*Prompt*: Using the dachshund crate training text, explain why a wire crate is an excellent choice in a warm climate.

*Provided text*:

-=-=-

It's importance that you understand that dog crate training is a good way to introduce your dachshund to his new home.
Some owners are not sure about the use of dog crates, they have the belief that it’s like a jail, but this could not be any further from the truth, when used correctly, the crate becomes a little haven where your dog can sleep and rest undisturbed.
Dachshunds like all dogs are instinctively den animals, it’s in there nature to want their own space.
Crates can be very beneficial part of your dog’s life it provides them a place where they can get away from other pets or young children and if they ever need to travel or stay at the vets they are happy and relaxed in their own space.
The way that your dog is introduced to the dog crate training is important; owners need to use lots of praise, as it needs to be a positive happy experience.
Here is a short video that was produced by The Humane Society which outlines crate training your dog.
Why use a dog crate?
It is a safe secure place for your dog to be when you are not able to supervise him, it works well for puppies, who can get up to all sorts of mischief e.g. destructive chewing.
Dog crate training is a very effective way to carry out toilet training for your dachshund, ensuring accidents are kept to a minimum, as it is impossible for most owners to supervisor their dog constantly.
A dog crate offers your dog security and safety when traveling by car or plane.
Most dogs enjoy having their own little comfortable haven where they can go and feel safe, secure and protected. Often your dachshund will retreat to their crate for a quiet snooze.
Types of crates to choose from
There are a large variety of crates available from plain but sturdy wire crates, plastic/resin crates, and soft fabric crates. Some crates fold or collapse for storage, some people call them a pop-up dog crate.
The wire crates are very durable and some even come with a divider which is handy for pups, they tend to be reasonably priced and suit many owners.
It is an excellent crate to use in a warm climate as it has lots of ventilation.
It’s also possible to convert these wire crates into cosy dens
by purchasing a dog crate cover.
The plastic/resin crates are sturdy and come in a variety of colors, many have metal doors some owners prefer the look of these.
Soft crates are popular but are not suitable for a dog that is an aggressive chewer.
A wooden dog crate will not only contain your dachshund but is often a useful attractive piece of dog crate furniture. These again are not suited to an aggressive chewer but excellent once your older dog is crate trained.

-=-=-

*Recorded information*:
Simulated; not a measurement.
{"formula": "Zr2CBi2", "space_group": "R-3m", "property": "relaxed structure and formation energy", "method": {"name": "r²SCAN+rVV10", "program": "dft", "known_error": "On layered crystals in our tests, it missed measured formation enthalpies by 0.08 eV per atom and volumes by 1.9% on average. Its competing phases and elements may have used one too. Put on one zero, their energies agreed within 0.13 meV per atom in nine of ten, but about one magnetic run in fifty ended in another state."}, "notes": ["A learned potential took the relaxation's first steps, and DFT finished it. No distortion of lower symmetry was looked for, except any that an order of spins or orbitals brings, so the crystal may be unstable against one.", "The values with spin–orbit coupling rest on a further run, with no atom moved. All the others leave it out.", "The hull is built from a list of measured and predicted phases of these elements, in the same method. Most of those were relaxed by a learned potential and then loosely by DFT, which in a few left the potential's cell as it was.", "In our tests the cohesive energies of 22 transition metals missed by 0.4 eV per atom on average, and a compound carries its elements' errors in proportion.", "Without spin–orbit coupling, which lowers free atoms of Tl, Pb, Bi and Po, the cohesive energy is too high.", "The states at the Fermi level are averaged over about 0.1 eV."], "caution": "Some of these results are doubtful; see the notes after them.", "structure": {"cell": {"a": 3.404, "c": 33.847}, "sites": [["Zr", "6c", 0, 0, 0.3699], ["C", "3a", 0, 0, 0], ["Bi", "6c", 0, 0, 0.2226]], "relaxed_in": "r²SCAN+rVV10", "before_relaxation": {"source": "a calculated one from the Alexandria database", "space_group": "C2/m", "cell": {"a": 5.914, "b": 3.414, "c": 12.19, "beta": 100.37}, "sites": [["Zr", "4i", 0.2952, 0, 0.8972], ["C", "2a", 0, 0, 0], ["Bi", "4i", 0.4519, 0, 0.3196]]}}, "values": {"formation_energy_eV_per_atom": -0.676, "energy_above_hull_meV_per_atom": 9, "cohesive_energy_eV_per_atom": 5.63, "band_gap_eV": 0.0, "states_at_fermi_level_per_eV_per_atom": 0.32, "unenhanced_sommerfeld_coefficient_mJ_per_K2_per_mol_of_atoms": 0.76, "density_g_per_cm3": 8.98, "volume_Å3_per_atom": 22.64, "magnetic_order": "none", "formation_energy_with_spin_orbit_eV_per_atom": -0.668, "band_gap_with_spin_orbit_eV": 0.0, "states_at_fermi_level_with_spin_orbit_per_eV_per_atom": 0.3, "dimensions_of_bonding": 2, "is_polar": false, "nearest_neighbours_Å": {"Zr–C": 2.32, "Zr–Bi": 3.19}, "neighbours": {"Zr": "3 C at 2.32 Å, 9 Zr (3 at 3.16 and 6 at 3.40 Å) and 3 Bi at 3.19 Å", "C": "6 Zr at 2.32 Å [CZr₆ octahedron, angles 86 to 94°]", "Bi": "3 Zr at 3.19 Å and 6 Bi at 3.40 Å"}, "lowest_mixture_of_other_formulas": [{"formula": "Zr3C2Bi2", "space_group": "R-3m", "share_of_atoms": 0.7, "formation_energy_eV_per_atom": -0.812, "structure_is_from": "our own calculations"}, {"formula": "ZrBi2", "space_group": "Pnnm", "share_of_atoms": 0.3, "formation_energy_eV_per_atom": -0.387, "structure_is_from": "the Materials Project"}], "energy_above_that_mixture_meV_per_atom": 9}, "notes_on_the_results": {"notes": ["The crystal's relaxation moved far from the starting structure.", "The crystal's relaxation began in space group C2/m with 5 atoms in the primitive cell, and ended within 0.03 Å of the higher symmetry of space group R-3m.", "Through its 3 C, Zr shares edges with 3 Zr, and corners with 9 Zr (Zr–C–Zr 94 to 180°). That count leaves out Bi.", "The strongest bonds, judged by their lengths, form layers, and the shortest contact between those is Bi–Bi at 4.26 Å.", "The formation energy is relative to ω-Zr (lower in r²SCAN+rVV10 than its usual form), graphite and rhombohedral Bi.", "No other structure of this formula was found to lie lower.", "No lower state came from starting with parallel spins."]}, "run_times": {"relaxation_and_ground_state": ["The learned potential PET-MAD, first guess at the structure, which DFT may not use (5 atoms): 11 s on 4 vCPUs (Intel Xeon).", "r²SCAN+rVV10 single point, 4 runs (5 atoms): from 9 s (80 k-points, spin-polarised) to 13 s (300 k-points, light settings) on 4 vCPUs, summing to 43 s.", "r²SCAN+rVV10 relaxation (5 atoms, 363 k-points, 10 steps): 24 s on 16 vCPUs (Intel Xeon).", "r²SCAN+rVV10 relaxation, 2 runs (5 atoms, 6 steps): 20 s (363 k-points) and 40 s (768 k-points) on 4 vCPUs (Intel Xeon 6975P-C).", "r²SCAN+rVV10 single point with band energies (5 atoms, 432 k-points, bands at 514 k-points): 17 s on 4 vCPUs (Intel Xeon 6975P-C).", "r²SCAN+rVV10 single point with density of states (5 atoms, 200 k-points, 1,600-point k-mesh for the density of states): 12 s on 4 vCPUs (AMD EPYC 9R45).", "r²SCAN+rVV10+SOC single point with density of states (5 atoms, 200 k-points, 1,600-point k-mesh for the density of states): 13 s on 16 vCPUs (AMD EPYC).", "Together these used 19 vCPU-minutes."]}}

-=-=-

*Result of the exercise*: A wire crate has lots of ventilation, which makes it an excellent crate to use in a warm climate.